Work instruction →
Answer from the article about the National Equality March.
1. What date is the march planned for?
2. What role will Laura McFerrin serve at the event?
3. Who first announced the march, and in what month?

Text for analysis →
>>
By John Wright News Editor

Executive committee member Reed, historian McFerrin say Oct. 11 event is gaining momentum after recent endorsement from HRC

Mark Reed and Laura McFerrin

Two Dallas residents have taken on major roles with the National Equality March, the gay-rights demonstration planned for Oct. 11 in Washington, D.C..

Mark Reed, 50, is a member of the 10-person executive committee that’s organizing the march, and 33-year-old Laura McFerrin will serve as a historian for the event.

Reed and McFerrin both said this week they feel the National Equality March is a once-in-a-lifetime opportunity for the LGBT community. The march has been criticized by some activists who say there hasn’t been enough time to plan it and that it will divert resources from other battles, such as marriage equality in California, Maine and New Jersey.

But Reed and McFerrin said the march — first announced by Harvey Milk protégé Cleve Jones in June — is rapidly gaining momentum, particularly following an endorsement from the Human Rights Campaign earlier this month.
<<
Record set →
>>
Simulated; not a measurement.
{"formula": "MgZr2Co2", "space_group": "Immm", "property": "plasma frequency and Fermi velocity", "method": {"name": "r²SCAN", "program": "The DFT code and BoltzTraP2 26.3.1", "known_error": "In our tests on 28 metals, its plasma frequencies missed the measured ones by 13% in the median and were mostly too high, most of all in the magnets Fe and FeSn, at 1.7 and 2.6 times the measured."}, "notes": ["BoltzTraP2 interpolated the bands from 520 irreducible k-points. The sums over the Fermi surface are at 300 K, without spin–orbit coupling. The plasma frequency is Drude's, unscreened. All electrons are taken to have one mean free path λ, which isn't calculated. Correlations that make electrons heavier are left out.", "These are the figures of the magnetic order that is given, and can change much with that order.", "The remaining notes are on the crystal's structure and ground state.", "r²SCAN puts the magnetic metals Cr, Fe and Co too low in energy beside many of their compounds, so one that has been made can seem unstable, most of all where that element is among its competing phases.", "r²SCAN can give a metal moments that are too large, or that the real one lacks, and can choose the wrong order."], "structure": {"cell": {"a": 4.337, "b": 5.301, "c": 7.369}, "sites": [["Mg", "2a", 0, 0, 0], ["Zr", "4j", 0.5, 0, 0.2887], ["Co", "4h", 0, 0.2089, 0.5]], "relaxed_in": "r²SCAN", "starting_structure": "a calculated one from the Alexandria database"}, "values": {"plasma_frequency_eV": 3.12, "rms_fermi_velocity_1e5_m_per_s": 3.36, "resistivity_times_mean_free_path_1e-16_ohm_m2": 18.2, "lowest_plasma_frequency_eV": 2.43, "highest_plasma_frequency_eV": 3.69, "resistivity_times_mean_free_path_along_best_axis_1e-16_ohm_m2": 13.9, "resistivity_times_mean_free_path_along_worst_axis_1e-16_ohm_m2": 25.2}, "ground_state": {"method": "r²SCAN", "program": "dft", "energy_above_hull_meV_per_atom": 144, "magnetic_order": "antiferromagnetic"}, "notes_on_the_results": {"notes": ["The plasma frequency is 3.69 eV along a, 3.10 along c and 2.43 along b, with a root mean square of 3.12. On their own k-mesh, these sums have 0.56 states per eV and atom at the Fermi level.", "The resistivity times λ is 13.9 × 10⁻¹⁶ Ω m² along a, 18.9 along c and 25.2 along b, with a harmonic mean of 18.2."]}, "run_times": {"this_property": ["r²SCAN single point with band energies, 5 runs (10 atoms, 576 k-points, spin-polarised): from 22 s (bands at 210 k-points) to 62 s (bands at 320 k-points) on 16 vCPUs, summing to 3.2 min.", "BoltzTraP2, band interpolation and Boltzmann transport, 3 runs (10 atoms, 16 bands): from 5 s (84 irreducible k-points) to 8 s (520 irreducible k-points) on 4 vCPUs (Intel Xeon), summing to 19 s.", "Together these used 53 vCPU-minutes."]}}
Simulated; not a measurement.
{"formula": "CaAsP", "space_group": "C2", "property": "elastic stiffness", "method": {"name": "r²SCAN, from the stresses under strains of about 1% with the atoms relaxed, at 0 K", "program": "dft", "known_error": "In our tests of r²SCAN on semiconductors and insulators without moments, the bulk modulus was typically 6% from the measured one (167 crystals), and the shear modulus 4%, mostly too high (57)."}, "notes": ["The constants are the independent ones, in Voigt's notation, with x along a and y in the plane of a and b.", "The first three moduli are a polycrystal's, as Hill's means of Reuss's and Voigt's bounds, and they give the sound speeds and the Debye temperature. The hydrostatic bulk modulus is a single crystal's, in the limit of zero pressure. The minimum conductivity is Cahill's estimate of what vibrations alone would carry in the same solid fully disordered, at high temperature, and isn't the crystal's.", "An elastically stable crystal can still have unstable vibrations."], "values": {"bulk_modulus_GPa": 44.9, "shear_modulus_GPa": 33.4, "young_modulus_GPa": 80.4, "poisson_ratio": 0.2, "elastically_stable": true, "elastic_constants_GPa": {"C11": 128, "C12": 32.1, "C13": 25.7, "C22": 84.9, "C23": 18.4, "C33": 68.3, "C44": 35.8, "C55": 33.7, "C66": 34.7, "C15": 0.1, "C25": -7.8, "C35": -11.9, "C46": -5.3}, "density_g_per_cm3": 3.53, "hydrostatic_bulk_modulus_GPa": 41.8, "bulk_modulus_bounds_GPa": [41.8, 48.1], "shear_modulus_bounds_GPa": [32.4, 34.5], "universal_anisotropy_index": 0.47, "bulk_over_shear_modulus": 1.34, "young_moduli_along_x_y_z_GPa": [109, 73.6, 57.8], "linear_compressibilities_along_x_y_z_per_TPa": [3.24, 8.48, 12.2], "longitudinal_sound_speed_km_per_s": 5.04, "transverse_sound_speed_km_per_s": 3.08, "mean_sound_speed_km_per_s": 3.4, "debye_temperature_K": 356, "minimum_lattice_thermal_conductivity_W_per_m_K": 0.77}, "structure": {"cell": {"a": 5.519, "b": 9.567, "c": 5.728, "beta": 114.66}, "sites": [["Ca", "2a", 0, 0, 0], ["Ca", "2b", 0, 0.265, 0.5], ["As", "4c", 0.0989, 0.5262, 0.2354], ["P", "4c", 0.0879, 0.7419, 0.7132]], "relaxed_in": "r²SCAN", "starting_structure": "a calculated one from the Alexandria database"}, "ground_state": {"method": "r²SCAN", "program": "dft", "energy_above_hull_meV_per_atom": 60, "magnetic_order": "none"}, "notes_on_the_results": {"notes": ["The remaining notes are on the crystal's structure and ground state.", "At its size, the gap in r²SCAN is typically 20 to 40% too narrow, by our tests, and can be under half the real one."]}, "run_times": {"this_property": ["r²SCAN relaxation in a fixed cell for the elastic constants, 8 runs (6 atoms, 360 k-points): from 14 s (4 steps) to 33 s (5 steps) on 16 vCPUs, summing to 2.9 min."]}}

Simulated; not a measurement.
{"formula": "Ag3Zn2Al6", "space_group": "R-3m", "property": "electric field gradients and quadrupole couplings", "method": {"name": "r²SCAN", "program": "dft", "known_error": "In our tests on 74 crystals, 83 quadrupole couplings of various elements lay typically 10% from the measured ones, and within 25% four times in five, though small ones can be far off."}, "notes": ["The gradients are for atoms at rest. Vzz is the tensor's principal value of largest size. A coupling is the size of eQVzz/h, for the isotope's tabulated quadrupole moment Q (Stone, IAEA, INDC(NDS)-0833, 2021). A site's number counts its element's sites in the structure's order."], "caution": "Some of these results are doubtful; see the notes after them.", "structure": {"cell": {"a": 2.896, "c": 72.821}, "sites": [["Ag", "3a", 0, 0, 0], ["Ag", "6c", 0, 0, 0.2719], ["Zn", "6c", 0, 0, 0.455], ["Al", "6c", 0, 0, 0.0921], ["Al", "6c", 0, 0, 0.182], ["Al", "6c", 0, 0, 0.3641]], "relaxed_in": "r²SCAN", "starting_structure": "a calculated one from the Alexandria database"}, "values": {"sites": {"Ag1": {"Vzz_1e21_V_per_m2": -2.24, "asymmetry": 0.0}, "Ag2": {"Vzz_1e21_V_per_m2": -1.96, "asymmetry": 0.0}, "Zn": {"Vzz_1e21_V_per_m2": -3.36, "asymmetry": 0.0, "isotope": "67Zn", "quadrupole_coupling_size_MHz": 9.93, "highest_NQR_line_MHz": 2.98}, "Al1": {"Vzz_1e21_V_per_m2": -0.59, "asymmetry": 0.0, "Vzz_axis": "along c", "isotope": "27Al", "quadrupole_coupling_size_MHz": 2.08, "highest_NQR_line_MHz": 0.623}, "Al2": {"Vzz_1e21_V_per_m2": -0.64, "asymmetry": 0.0, "Vzz_axis": "along c", "isotope": "27Al", "quadrupole_coupling_size_MHz": 2.25, "highest_NQR_line_MHz": 0.676}, "Al3": {"Vzz_1e21_V_per_m2": -0.77, "asymmetry": 0.0, "Vzz_axis": "along c", "isotope": "27Al", "quadrupole_coupling_size_MHz": 2.72, "highest_NQR_line_MHz": 0.817}}}, "ground_state": {"method": "r²SCAN", "program": "dft", "energy_above_hull_meV_per_atom": 35, "magnetic_order": "none"}, "notes_on_the_results": {"notes": ["By Löwdin's projections, Al1's p orbital along the axis of Vzz holds 1.03 electrons, and the two across it 0.75 each on average; Al2's p orbital along the axis of Vzz holds 0.91 electrons, and the two across it 0.73 each on average; Al3's p orbital along the axis of Vzz holds 0.98 electrons, and the two across it 0.74 each on average. These counts move charge from anions to cations, so they compare only between sites with like neighbours, and to about 0.03 electron. In our tests such counts followed large changes of a gradient, but not always those of about 10%.", "At Ag1, Ag2 and Zn, a coarser mesh of k-points may change the gradient by up to a quarter, or by 0.04 × 10²¹ V/m² where it is small."]}, "run_times": {"this_property": ["r²SCAN single point with electric field gradients (11 atoms, 1,225 k-points): 12 s on 16 vCPUs (AMD EPYC).", "r²SCAN single point with electric field gradients (11 atoms, 625 k-points): 21 s on 4 vCPUs (AMD EPYC).", "r²SCAN single point (11 atoms, 625 k-points): 29 s on 4 vCPUs (AMD EPYC).", "Together these used 6.5 vCPU-minutes."]}}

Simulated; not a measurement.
{"formula": "Y6InS4", "space_group": "Cmcm", "property": "electric field gradients and quadrupole couplings", "method": {"name": "r²SCAN", "program": "dft", "known_error": "In our tests on 74 crystals, 83 quadrupole couplings of various elements lay typically 10% from the measured ones, and within 25% four times in five, though small ones can be far off."}, "notes": ["The gradients are for atoms at rest. Vzz is the tensor's principal value of largest size. A coupling is the size of eQVzz/h, for the isotope's tabulated quadrupole moment Q (Stone, IAEA, INDC(NDS)-0833, 2021). A site's number counts its element's sites in the structure's order.", "Spin–orbit coupling is left out, which can move the gradients at and beside In. In our tests it moved some heavy elements' by next to nothing, and Bi's in Bi₂Se₃ by over half."], "structure": {"cell": {"a": 3.944, "b": 13.104, "c": 20.087}, "sites": [["Y", "4a", 0, 0, 0], ["Y", "4c", 0, 0.153, 0.25], ["Y", "8f", 0, 0.2708, 0.5846], ["Y", "8f", 0, 0.4597, 0.1588], ["In", "4c", 0, 0.835, 0.25], ["S", "8f", 0, 0.0935, 0.121], ["S", "8f", 0, 0.3623, 0.0391]], "relaxed_in": "r²SCAN", "starting_structure": "a calculated one from the Alexandria database"}, "values": {"sites": {"Y1": {"Vzz_1e21_V_per_m2": -3.08, "asymmetry": 0.06}, "Y2": {"Vzz_1e21_V_per_m2": -3.98, "asymmetry": 0.52}, "Y3": {"Vzz_1e21_V_per_m2": -0.78, "asymmetry": 0.47}, "Y4": {"Vzz_1e21_V_per_m2": -2.42, "asymmetry": 0.1}, "In": {"Vzz_1e21_V_per_m2": 6.8, "asymmetry": 0.33, "Vzz_axis": "along a", "isotope": "115In", "quadrupole_coupling_size_MHz": 127, "highest_NQR_line_MHz": 21.0}, "S1": {"Vzz_1e21_V_per_m2": -1.18, "asymmetry": 0.46, "isotope": "33S", "quadrupole_coupling_size_MHz": 1.98, "highest_NQR_line_MHz": 1.02}, "S2": {"Vzz_1e21_V_per_m2": -0.69, "asymmetry": 0.66, "isotope": "33S", "quadrupole_coupling_size_MHz": 1.15, "highest_NQR_line_MHz": 0.616}}}, "ground_state": {"method": "r²SCAN", "program": "dft", "energy_above_hull_meV_per_atom": 0, "magnetic_order": "none"}, "notes_on_the_results": {"notes": ["By Löwdin's projections, In's p orbital along the axis of Vzz holds 0.80 electrons, and the two across it 0.98 each on average. These counts move charge from anions to cations, so they compare only between sites with like neighbours, and to about 0.03 electron. In our tests an imbalance of under 0.2 electron followed the gradient poorly.", "At Y1, Y2, Y3, Y4, S1 and S2, a coarser mesh of k-points may change the gradient by up to a quarter, or by 0.04 × 10²¹ V/m² where it is small."]}, "run_times": {"this_property": ["r²SCAN single point with electric field gradients, 2 runs (22 atoms): 19 s (216 k-points) and 33 s (384 k-points) on 16 vCPUs (AMD EPYC).", "r²SCAN single point (22 atoms, 216 k-points): 30 s on 16 vCPUs (AMD EPYC).", "Together these used 22 vCPU-minutes."]}}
<<
Your response →
1. October 11
2. Historian
3. Cleve Jones, in June